I shall here merely give the statements of the "Record" and my statements, and every one will judge how far the "Record" is exact. Its honesty I leave to the reader's own appreciation:

Record, in reply to my Letter.

J.N.D. holds, then, and teaches that when Adam was created he was put under no law. p. 14.

J.N.D.'s Letter, on which the "Record" comments, p. 23.

Adam had a law, that is plain; a simple test of obedience before the knowledge of good and evil. Moses gave from God a law when man had the knowledge of good and evil, and suited to that state. Both these suppose the express authority of God. They both impose a rule under a penalty.

92 Record, p. 41.

The "Record" in stating the leading points of alleged evil in my theology, says,

The fourth step required before the Darby theology can find a resting-place for the sole of its foot, is, that the Lord Jesus Christ did not keep the law. The very utterance of the words we hold to be profanity.

My Letter.

He (Christ) kept the law surely; He was born under it. p. 17.

And being born under law, He could not but be perfect under it — in His person and walk. That is above all enquiry. It is received by the simplicity of faith as truth. p. 18.

Now I will commence by stating that I hold the maintenance of the law, in its true and highest character, to be of the deepest importance, and necessary to a right and full apprehension of divine teaching. It is the abstract perfection of a creature, loving God with all our heart, and our neighbour as ourselves; and this Christ most surely did in all He did. p. 22.

Did not God, then, magnify the law, and make it honourable? Undoubtedly. I have already said it was the perfect law of the creature abstractedly; and Christ came under the law, and God glorified His law thus; and it was most right and just. p. 35.

The merely coming down to die would not have failed in putting away sin, but in glorifying God as a living man. p. 37.

The same doctrine is repeated elsewhere, as in p. 21 of my letter, but this may suffice.

Record, p. 43.

Mr.

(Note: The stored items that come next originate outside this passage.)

Relaxed crystal structures

Na3Fe3TiO8 (P2/m), relaxed in r2SCAN+U:
{"group": "P2/m", "cell": {"a": 5.2, "b": 5.995, "c": 5.719, "beta": 108.19}, "sites": [["Na", "1a", 0, 0, 0], ["Na", "2j", 0.5, 0.2605, 0], ["Fe", "1g", 0.5, 0, 0.5], ["Fe", "2k", 0, 0.2496, 0.5], ["Ti", "1h", 0.5, 0.5, 0.5], ["O", "2m", 0.2326, 0, 0.7028], ["O", "2n", 0.2454, 0.5, 0.6896], ["O", "4o", 0.2741, 0.2538, 0.3063]]}

FeTiO3 (P1), relaxed in r2SCAN+U:
{"group": "P1", "cell": {"a": 5.102, "b": 5.108, "c": 9.789, "alpha": 75.36, "beta": 75.32, "gamma": 60.16}, "sites": [["Fe", "1a", 0, 0, 0], ["Fe", "1a", 0.1429, 0.141, 0.5764], ["Fe", "1a", 0.5, 0.4916, 0.5076], ["Fe", "1a", 0.742, 0.7528, 0.7503], ["Ti", "1a", 0.2515, 0.2386, 0.2594], ["Ti", "1a", 0.3918, 0.3914, 0.8127], ["Ti", "1a", 0.6425, 0.6436, 0.0582], ["Ti", "1a", 0.8982, 0.8892, 0.3176], ["O", "1a", 0.0032, 0.6753, 0.9189], ["O", "1a", 0.1325, 0.4597, 0.6728], ["O", "1a", 0.1793, 0.9074, 0.4004], ["O", "1a", 0.2663, 0.6159, 0.1694], ["O", "1a", 0.4035, 0.0181, 0.9133], ["O", "1a", 0.447, 0.7439, 0.6643], ["O", "1a", 0.5274, 0.1746, 0.4024], ["O", "1a", 0.6298, 0.9521, 0.1706], ["O", "1a", 0.6627, 0.4124, 0.9095], ["O", "1a", 0.7313, 0.143, 0.6734], ["O", "1a", 0.9187, 0.5098, 0.4025], ["O", "1a", 0.9647, 0.2394, 0.1668]]}

MgTiO3 (R3), no spin, relaxed in r2SCAN+U:
{"group": "R3", "cell": {"a": 5.095, "c": 27.597}, "sites": [["Mg", "3a", 0, 0, 0], ["Mg", "3a", 0, 0, 0.1413], ["Mg", "3a", 0, 0, 0.3892], ["Mg", "3a", 0, 0, 0.6419], ["Ti", "3a", 0, 0, 0.248], ["Ti", "3a", 0, 0, 0.488], ["Ti", "3a", 0, 0, 0.7389], ["Ti", "3a", 0, 0, 0.8925], ["O", "9b", 0.0069, 0.7094, 0.6976], ["O", "9b", 0.0186, 0.3757, 0.609], ["O", "9b", 0.0212, 0.3097, 0.4485], ["O", "9b", 0.0235, 0.6721, 0.8636]]}

Fe2TiO4 (C2/m), relaxed in r2SCAN+U:
{"group": "C2/m", "cell": {"a": 10.379, "b": 6.198, "c": 5.142, "beta": 91.66}, "sites": [["Fe", "2a", 0, 0, 0], ["Fe", "2d", 0, 0.5, 0.5], ["Fe", "4e", 0.25, 0.25, 0], ["Ti", "4i", 0.1735, 0, 0.4321], ["O", "4i", 0.1668, 0, 0.7982], ["O", "4i", 0.3305, 0, 0.2758], ["O", "8j", 0.094, 0.2288, 0.2782]]}

FeTiO3 (C2/c), relaxed in r2SCAN+U:
{"group": "C2/c", "cell": {"a": 5.067, "b": 8.985, "c": 9.503, "beta": 93.17}, "sites": [["Fe", "8f", 0.0033, 0.1551, 0.4532], ["Ti", "4e", 0, 0.4819, 0.25], ["Ti", "4e", 0, 0.8052, 0.25], ["O", "8f", 0.141, 0.3543, 0.644], ["O", "8f", 0.1693, 0.0427, 0.6293], ["O", "8f", 0.1775, 0.331, 0.1316]]}

MgTiO3 (P-31c), no spin, relaxed in r2SCAN+U:
{"group": "P-31c", "cell": {"a": 5.055, "c": 9.42}, "sites": [["Mg", "4f", "1/3", "2/3", 0.5442], ["Ti", "2a", 0, 0, 0.25], ["Ti", "2c", "1/3", "2/3", 0.25], ["O", "12i", 0.0348, 0.3406, 0.1314]]}

FeTiO3 (Cc), relaxed in r2SCAN+U:
{"group": "Cc", "cell": {"a": 5.084, "b": 8.789, "c": 9.594, "beta": 91}, "sites": [["Fe", "4a", 0, 0.0022, 0], ["Fe", "4a", 0.0037, 0.3335, 0.5003], ["Ti", "4a", 0.4977, 0.1668, 0.2836], ["Ti", "4a", 0.4985, 0.1654, 0.7168], ["O", "4a", 0.1452, 0.4934, 0.6377], ["O", "4a", 0.1672, 0.1727, 0.6289], ["O", "4a", 0.1859, 0.1783, 0.1351], ["O", "4a", 0.324, 0.3295, 0.3684], ["O", "4a", 0.3322, 0.3175, 0.8624], ["O", "4a", 0.3569, 0.0033, 0.8678]]}

FeTiO3 (P1), relaxed in r2SCAN+U:
{"group": "P1", "cell": {"a": 5.128, "b": 7.429, "c": 5.602, "alpha": 84.69, "beta": 91.07, "gamma": 90.59}, "sites": [["Ti", "1a", 0, 0.158, 0.316], ["Ti", "1a", 0.495, 0.6711, 0.7875], ["Ti", "1a", -0.0034, 0.6643, 0.2975], ["Ti", "1a", 0.4889, 0.3632, 0.2101], ["Fe", "1a", -0.0037, 0.3726, 0.7333], ["Fe", "1a", 0.4905, 0.872, 0.2192], ["Fe", "1a", -0.0083, 0.8775, 0.7315], ["Fe", "1a", 0.4984, 0.16, 0.7938], ["O", "1a", 0.3139, 0.2721, 0.4831], ["O", "1a", 0.8316, 0.4309, 0.3418], ["O", "1a", 0.8675, 0.1263, 0.6472], ["O", "1a", 0.6794, 0.7495, 0.5178], ["O", "1a", 0.1617, 0.6196, 0.6536], ["O", "1a", 0.1198, 0.9211, 0.3446], ["O", "1a", 0.8095, 0.7446, 0.0289], ["O", "1a", 0.3748, 0.9062, 0.8663], ["O", "1a", 0.3168, 0.6003, 0.1657], ["O", "1a", 0.1893, 0.2578, 0.0416], ["O", "1a", 0.6704, 0.1306, 0.1711], ["O", "1a", 0.6173, 0.4325, 0.8658]]}

FeTiO3 (P1), relaxed in r2SCAN+U:
{"group": "P1", "cell": {"a": 5.075, "b": 7.669, "c": 5.485, "alpha": 84.39, "beta": 89.46, "gamma": 89.72}, "sites": [["Fe", "1a", 0, 0.145, 0.29], ["Fe", "1a", -0.0111, 0.8716, 0.7107], ["Fe", "1a", 0.4905, 0.1411, 0.7937], ["Fe", "1a", 0.5021, 0.3503, 0.2088], ["Ti", "1a", 0.0074, 0.3395, 0.7016], ["Ti", "1a", 0.4943, 0.6453, 0.7849], ["Ti", "1a", 0.4956, 0.865, 0.1981], ["Ti", "1a", 0.0047, 0.644, 0.2897], ["O", "1a", 0.2869, 0.2561, 0.4957], ["O", "1a", 0.8585, 0.4267, 0.3546], ["O", "1a", 0.8489, 0.1121, 0.6683], ["O", "1a", 0.6798, 0.7464, 0.4985], ["O", "1a", 0.1684, 0.589, 0.6495], ["O", "1a", 0.1656, 0.8863, 0.3438], ["O", "1a", 0.7998, 0.7417, 0.0236], ["O", "1a", 0.3671, 0.8823, 0.8587], ["O", "1a", 0.3301, 0.6035, 0.143], ["O", "1a", 0.1889, 0.2614, 0.9775], ["O", "1a", 0.6448, 0.0813, 0.1742], ["O", "1a", 0.6709, 0.43, 0.8411]]}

Darby says a thousand times that grace is contrasted with righteousness; and that, just because it is of grace, it cannot also be of righteousness.

Mr. Darby would have grace without righteousness; the apostle would have grace reigning through righteousness.


Grace reigned, but reigned through righteousness, Jew or Gentile, when the matter was looked into, being all alike. p. 40.

As Christ is righteousness to us, and we are the righteousness of God in Him, we are accepted, according to God's character, righteously in Him. His infinite value, including therein His work, is our title before God. p. 41.

Are we not saved, then, made righteous, by one man's obedience? Surely, as contrasted with Adam's disobedience; but not by the works of law of one man. p. 35.

I add from my original tract: "The Righteousness of God:"

93 "We need, and have a perfect righteousness apart from our life, though in Him who is our life. Christ is made unto us wisdom, and righteousness, and sanctification, and redemption. No soul can or ought to have solid settled peace in any other way. The whole perfection of Christ is that in which, without any diminution of its value, we are accepted. The delight of God in His obedience is that in which we are received. What we have done as children of Adam, He took on the cross in grace, and entirely put away; and what He did is our acceptance with God. It is needed for us, for otherwise we have no righteousness."

From this page the "Record" quotes, as from others which I have cited, from my letter. The statement is one in which I am insisting on imputed righteousness as contrasted with inherent, which would be life in us.

Again in the same tract: "Now I believe, and bless God for the truth, that Christ is our righteousness, and that by His obedience we are made righteous. It is the settled peace of my soul."

Record, p. 7.

J. N. D. denies that the Homily contains our doctrine, and maintains that it affirms his own.


The Homilies of the Establishment teach that Christ fulfilled the law for us in His life.

Were I answering the statements of the collected articles of the "Record" I should have many things to complain of as unfair, and as suppressions of my statements. I only give cases of positive false statements, by which any one may judge whether what the "Record" says is to be trusted. I have only to request, as I did before, that anyone who pretends to judge my doctrine may learn it from my own publications. The points are serious and important, and I felt it well sincere souls should know the truth, and what they and I have to deal with. The main subject — Is our righteousness effected by Christ's keeping the law? — has been amply discussed. Of the attacks on "Brethren" I of course take no notice. I gladly add that Bethesda openly disclaims having anything to say to "Brethren," as much as Mr. Newton; I understand it professes to be an open communion Baptist church.